The NSA Has a Tool That 'DVRs' Every Phone Call In a Country for a Month
A new report outlines a tool that lets the NSA record every phone call in a country for a month. Think of it like a DVR of every conversation — including any conversations involving Americans.
A new report from The Washington Post outlines a tool that lets the NSA record every phone call in a country for a entire month, then replays entire conversations as needed. Think of it like a DVR of every conversation that occurs over a rolling 30-day period — including any conversations involving Americans.
The retrieval tool is called RETRO, building off of a voice call collection program called MYSTIC that was introduced in 2009. According to the Post report, written by Barton Gellman and Ashkan Soltani, which combines confidential interviews with documents leaked by Edward Snowden, RETRO went into operation against an unidentified country in 2011. In other words: this program, unlikely many others, belongs solely to President Obama.
It appears to work like this. Once turned on, MYSTIC scoops up the call data — including voice data — and throws it into RETRO. Analysts can then "retrieve audio of interest that was not tasked at the time of the original call" from RETRO — meaning that they can listen to calls that weren't analyzed in real-time. (Note: it's not actually a DVR. There's no video. It's an analogy.) "Each month" analysts use RETRO to "send millions of voice clippings, or 'cuts,' for processing and long-term storage." After 30 days, content drops out of the tool, constantly being replaced by new information.
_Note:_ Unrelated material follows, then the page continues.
At the optB88-vdW level, 3R-InSe (+2% [0001] uniaxial strain) shows a wavenumber of the lowest-lying optical phonon at the Brillouin zone centre (negative if imaginary) of 41.75 1/cm.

That's a ton of data to maintain. Last year, The Wire tried to figure out the physical footprint of the NSA's surveillance systems, given how much storage space is required for large amounts of data. Audio data takes up much more space than text data (and video data even more than audio). That's been a problem with RETRO, Gellman and Soltani report.
In the first year of its deployment, a program officer wrote that the project “has long since reached the point where it was collecting and sending home far more than the bandwidth could handle.”
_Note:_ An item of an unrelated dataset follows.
First-principles data

clean TiN(100) surface, reaction [C2H5O]* + MoOCl4 → Cl* + [C2H5O]MoOCl3 at a full inhibitor layer of ethanol (bound by EtOH → C2H5O* + ½ H2; 6.7 per nm²), 1.78 nm² cell, gas at 10 Pa / transition-state theory on rev-vdW-DF2//r2SCAN+rVV10 (remark: not checked against measurements; each molecule is taken to wait as the bound ion; from a constrained structure, not a true saddle; with estimated vibrations) / log10 of the reaction probability at 400 °C: -13.2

Calculated properties

* Na2MgTe2 (Ibam): TASK calculated E$_{g}$^dir − E$_{g}$ (TASK) 0.00 eV
* ScGaO$_{3}$ (C2/m, #12): TASK calculated E$_{g}$^dir − E$_{g}$ (TASK) 0.00 eV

Because of similar capacity limits across a range of collection programs, the NSA is leaping forward with cloud-based collection systems and a gargantuan new “mission data repository” in Utah. According to its overview briefing, the Utah facility is designed “to cope with the vast increases in digital data that have accompanied the rise of the global network.”
It's not clear what country served as the guinea pig for RETRO in 2011, or if it has since been extended to other nations. (The Post appears to have withheld the name of the first country.) MYSTIC is collecting phone communications in at least six countries, according to the annual intelligence budget, so it's possible that RETRO could be online in each.
It appears certain that Americans' data is collected, if they place or receive calls to or from target countries. The NSA is legally prohibited from surveilling Americans, but data and information about and from "U.S. persons" is regularly swept into the NSA's net through what it calls "incidental collection." The agency has to "minimize" the collection of Americans' data, but it's far from 100 percent. "[I]ntercepted communications 'may be retained and processed' and included in intelligence reports," Gellman and Soltani note. "The agency generally removes the names of U.S. callers, but there are several broadly worded exceptions."
Contacted for a comment, the NSA lashed out at the reporters. "[C]ontinuous and selective reporting of specific techniques and tools used for legitimate U.S. foreign intelligence activities," a spokesperson said in a statement, "is highly detrimental to the national security of the United States and of our allies, and places at risk those we are sworn to protect."